Activity A -
According to the text on spawning Node.js processes, which module does the code load with require?
Activity B -
Explain why the author of the text on spawning Node.js processes is concerned that the parent process could become a bottleneck.

Text -
>>>
Highest performance way to fork/spawn many node.js processes from parent process

Asked 26/11, 2016 at 9:16 Answered 26/11, 2016 at 9:41

I am using Node.js to spawn upwards of 100 child processes, maybe even 1000. What concerns me is that the parent process could become some sort of bottleneck if all the stdout/stderr of the child processes has to go through the parent process in order to get logged somewhere.

So my assumption is that in order to achieve highest performance/throughput, we should ignore stdout/stderr in the parent process, like so:

const cp = require('child_process');

items.forEach(function(exec){

   const n = cp.spawn('node', [exec], {
      stdio: ['ignore','ignore','ignore','ipc']
   });

});

My question is, how much of a performance penalty is it to use pipe in this manner:

// (100+ items to iterate over)

items.forEach(function(exec){

   const n = cp.spawn('node', [exec], {
      stdio: ['ignore','pipe','pipe','ipc']
   });

});

such that stdout and stderr are piped to the parent process? I assume the performance penalty could be drastic, especially if we handle stdout/stderr in the parent process like so:

     // (100+ items to iterate over)
<<<
Data extracts -
>>>
Si 3.414 0.064 11.396
O 6.501 11.747 11.445
Si 8.418 0.019 11.66
Si 5.498 4.689 11.688
O 8.743 10.471 11.679
O 1.62 11.377 11.746
O 5.483 9.289 11.845
O 7.073 4.449 11.959

A cell of the film with one added HCl (1 Cl, 1 H, 72 O and 36 Si atoms), relaxed in r2SCAN+rVV10:
110
Lattice="12.6219 -0.3229 -0.1743 -0.3247 11.9577 0.0603 -0.176 0.0617 12.094" pbc="T T T"
O 9.458 7.763 -0.027
Si 10.409 6.44 0.154
O 2.891 3.067 0.408
Si 9.002 9.186 0.638
O 9.622 5.135 0.69
O 4.258 0.297 0.777
O 8.846 0.611 1.028
O 4.83 4.743 1.03
Si 8.217 4.51 1.144
O 11.649 6.857 1.084
O 0.014 10.075 1.25
Si 1.388 10.917 1.183
Si 5.988 9.136 1.324
O 7.597 9.035 1.432
Si 3.559 3.901 1.614
O 10.063 9.631 1.755
O 2.709 10.193 1.842
O 8.42 3.065 1.852
O 1.453 0.291 2.05
O 5.294 7.871 2.056
O 5.401 10.468 2.062
Si 3.969 11.221 2.107
O 2.487 4.933 2.199
O 7.633 5.633 2.154
Si 8.951 1.595 2.314
Si 11.55 9.714 2.306
Si 12.309 7.017 2.542
O 1.296 7.207 2.655
O 4.037 2.882 2.777
O 10.474 1.73 2.857
O 11.909 8.429 3.192
Si 2.25 6.071 3.307
O 11.706 10.994 3.266
O 4.066 -0.02 3.469
Si 0.766 0.23 3.527
O 11.676 5.915 3.516
O 8.113 0.973 3.558
O 6.15 4.122 3.575
Si 5.034 7.524 3.625
Si 7.114 5.391 3.651
O 3.658 6.694 3.79
O 0.301 1.676 4.02
Si 5.057 3.062 4.015
Si 11.464 1.991 4.11
O 6.288 6.663 4.191
O 11.772 3.543 4.3
O 5.779 1.675 4.385
O 1.413 5.388 4.527
O 4.985 8.879 4.479
O 8.39 5.012 4.57
Si 7.045 0.742 4.746
O 1.45 11.499 4.653
Si -0.2 5.295 4.752
O 6.278 11.149 4.93
Si 2.997 11.854 4.982
O 4.284 3.575 5.341
O 10.816 1.462 5.519
Si 5.242 10.057 5.543
O 3.291 1.242 5.812
O 3.797 10.74 5.837
Si 8.428 4.598 6.125
O 12.098 5.438 6.081
O 7.538 1.222 6.229
Si 3.924 2.539 6.542
O 9.668 3.64 6.478
O 7.086 3.778 6.513
Si 10.645 2.387 6.841
O 8.467 5.987 6.939
O 5.828 9.447 6.905
Si 6.868 2.336 7.229
O 12.07 3.053 7.253
O 5.268 2.125 7.375
O 2.867 3.252 7.515
Si 12.304 4.65 7.472
O 10.059 1.602 8.13
O 1.185 5.217 8.15
Si 7.796 6.45 8.328
O 7.519 8.045 8.359
Si 6.116 8.873 8.373
Si 2.542 4.459 8.544
O 11.205 5.208 8.497
O 6.373 5.699 8.531
O 3.754 5.518 8.58
O 7.608 2.301 8.674
O 4.943 7.858 8.871
Si 5.016 6.274 9.216
Si 9.09 2.122 9.338
O 6.21 10.103 9.41
O 8.813 5.995 9.487
Si 10.144 5.104 9.693
O 9.678 3.547 9.904
O 2.32 3.817 10.007
O 9.028 1.026 10.528
O 3.182 1.41 10.559
O 4.061 11.087 10.594
O 5.167 6.038 10.82
Si 5.572 10.564 10.815
O 4.802 3.448 10.899
O 10.901 5.893 10.897
Si 3.25 2.952 10.985
H 0.493 6.659 11.107
Cl 1.71 7.051 11.258
Si 3.403 0.066 11.402
O 6.5 11.754 11.434
Si 8.413 0.027 11.653
Si 5.442 4.709 11.709
O 8.742 10.48 11.662
O 5.481 9.296 11.835
O 1.619 11.357 11.757
O 7.017 4.45 11.982

A cell of the film with one added HCl (1 Cl, 1 H, 72 O and 36 Si atoms), relaxed in r2SCAN+rVV10:
110
Lattice="12.6219 -0.3229 -0.1743 -0.3247 11.9577 0.0603 -0.176 0.0617 12.094" pbc="T T T"
O 9.44 7.757 -0.01
Si 10.407 6.443 0.162
O 2.925 3.052 0.404
O 9.644 5.14 0.743
Si 9.004 9.184 0.656
O 4.273 0.3 0.779
O 8.851 0.611 1.036
O 4.86 4.725 1.025
O 11.647 6.88 1.082
Si 8.231 4.512 1.156
O 0.012 10.112 1.24
Si 1.386 10.95 1.186
Si 5.996 9.136 1.355
O 7.603 9.054 1.459
Si 3.588 3.888 1.612
O 10.076 9.628 1.763
O 2.701 10.211 1.843
O 8.42 3.063 1.86
O 1.457 0.319 2.059
O 5.311 7.865 2.085
O 5.394 10.464 2.087
Si 3.969 11.228 2.114
O 2.519 4.929 2.184
O 7.614 5.632 2.152
Si 8.952 1.595 2.321
Si 11.562 9.727 2.31
Si 12.316 7.026 2.534
O 1.301 7.182 2.618
O 4.049 2.87 2.781
O 10.476 1.729 2.859
O 11.966 8.45 3.185
Si 2.252 6.06 3.294
O 11.71 11.01 3.268
O 4.061 -0.007 3.47
Si 0.767 0.247 3.536
O 11.678 5.941 3.526
O 8.115 0.971 3.565
O 6.182 4.076 3.571
Si 7.109 5.372 3.648
Si 5.032 7.511 3.649
O 3.64 6.703 3.796
O 0.3 1.693 4.035
Si 5.068 3.045 4.02
Si 11.459 2.001 4.114
O 6.247 6.602 4.22
O 11.75 3.558 4.297
O 5.775 1.657 4.406
O 1.408 5.373 4.507
O 4.997 8.859 4.513
O 8.397 5.006 4.562
Si -0.204 5.302 4.749
O 1.45 11.512 4.66
Si 7.051 0.734 4.757
Cl 8.758 8.656 4.776
O 6.283 11.146 4.938
Si 2.999 11.859 4.987
O 4.295 3.575 5.341
O 10.805 1.474 5.52
H 8.793 7.684 5.62
Si 5.251 10.055 5.555
O 3.294 1.245 5.823
O 3.8 10.74 5.831
Si 8.43 4.596 6.117
O 12.111 5.44 6.084
O 7.546 1.225 6.237
Si 3.931 2.544 6.545
O 9.673 3.656 6.495
O 7.093 3.782 6.525
Si 10.643 2.39 6.847
O 8.45 6.02 6.895
O 5.817 9.473 6.936
Si 6.874 2.335 7.238
O 12.072 3.052 7.253
O 5.273 2.131 7.382
O 2.878 3.266 7.517
Si 12.299 4.65 7.478
O 10.057 1.602 8.133
O 1.176 5.212 8.173
Si 7.778 6.447 8.307
O 7.519 8.043 8.348
Si 6.121 8.883 8.39
Si 2.542 4.464 8.55
O 11.184 5.201 8.489
O 6.35 5.704 8.489
O 3.731 5.551 8.591
O 7.609 2.3 8.684
O 4.949 7.869 8.894
Si 5.014 6.28 9.213
Si 9.091 2.114 9.347
O 8.782 5.952 9.449
O 6.235 10.096 9.442
Si 10.131 5.094 9.693
O 9.68 3.534 9.917
O 2.35 3.829 10.02
O 9.028 1.013 10.531
O 3.212 1.407 10.546
O 4.069 11.072 10.607
O 5.187 6.024 10.811
Si 5.581 10.555 10.841
O 4.836 3.437 10.891
O 10.849 5.897 10.894
Si 3.282 2.945 10.98
Si 3.418 0.069 11.404
O 6.5 11.752 11.459
Si 8.417 0.02 11.664
Si 5.475 4.698 11.703
O 8.744 10.475 11.675
O 1.625 11.383 11.759
O 5.485 9.291 11.864
O 7.05 4.453 11.975

A cell of the film with one added HCl (1 Cl, 1 H, 72 O and 36 Si atoms), relaxed in r2SCAN+rVV10:
110
Lattice="12.6219 -0.3229 -0.1743 -0.3247 11.9577 0.0603 -0.176 0.0617 12.094" pbc="T T T"
O 9.449 7.75 0.001
Si 10.414 6.432 0.171
O 2.921 3.045 0.416
Si 9 9.175 0.662
O 4.262 0.298 0.781
O 9.645 5.131 0.753
O 8.848 0.615 1.032
O 4.858 4.72 1.027
O 11.657 6.869 1.091
Si 8.227 4.51 1.161
Si 1.385 10.936 1.186
Si 5.988 9.138 1.343
O 0.01 10.098 1.253
O 7.595 9.036 1.458
Si 3.581 3.893 1.617
O 10.065 9.621 1.776
O 8.404 3.062 1.874
O 2.7 10.207 1.854
O 1.455 0.316 2.044
O 5.286 7.875 2.071
O 5.396 10.47 2.076
Si 3.967 11.228 2.118
O 2.509 4.945 2.169
O 7.613 5.635 2.152
Si 8.939 1.591 2.324
Si 11.552 9.724 2.318
Si 12.32 7.026 2.545
O 1.309 7.2 2.648
O 4.031 2.887 2.8
O 10.463 1.732 2.87
O 11.944 8.445 3.198
Si 2.259 6.06 3.299
O 11.705 11.019 3.261
O 4.062 -0.008 3.478
Si 0.765 0.253 3.519
O 11.688 5.931 3.529
O 8.109 0.956 3.565
O 6.125 4.148 3.591
Si 5.031 7.524 3.639
Si 7.108 5.401 3.654
O 3.664 6.675 3.8
O 0.301 1.702 4.011
Si 5.052 3.072 4.037
Si 11.463 2.005 4.107
O 6.3 6.68 4.204
O 11.746 3.556 4.322
O 5.787 1.692 4.398
O 1.416 5.361 4.507
O 4.961 8.874 4.497
O 8.387 4.998 4.559
O 1.439 11.521 4.652
Si 7.036 0.732 4.753
Si -0.194 5.3 4.758
O 6.228 11.156 4.927
Si 2.987 11.86 4.989
O 4.279 3.578 5.365
O 10.829 1.448 5.527
Si 5.216 10.056 5.556
H 9.881 11.492 5.747
O 3.289 1.244 5.826
Cl 9.42 10.292 5.848
O 3.764 10.732 5.844
Si 8.428 4.589 6.115
O 12.128 5.444 6.092
O 7.542 1.206 6.235
O 9.673 3.632 6.461
O 7.093 3.763 6.515
Si 3.925 2.536 6.561
Si 10.65 2.393 6.848
O 8.465 5.983 6.918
<<<
Your solution A -
child_process

Your solution B -
The author plans to spawn upwards of 100 child processes, maybe even 1000. If all of their stdout/stderr has to go through the parent process in order to get logged somewhere, the parent could become some sort of bottleneck.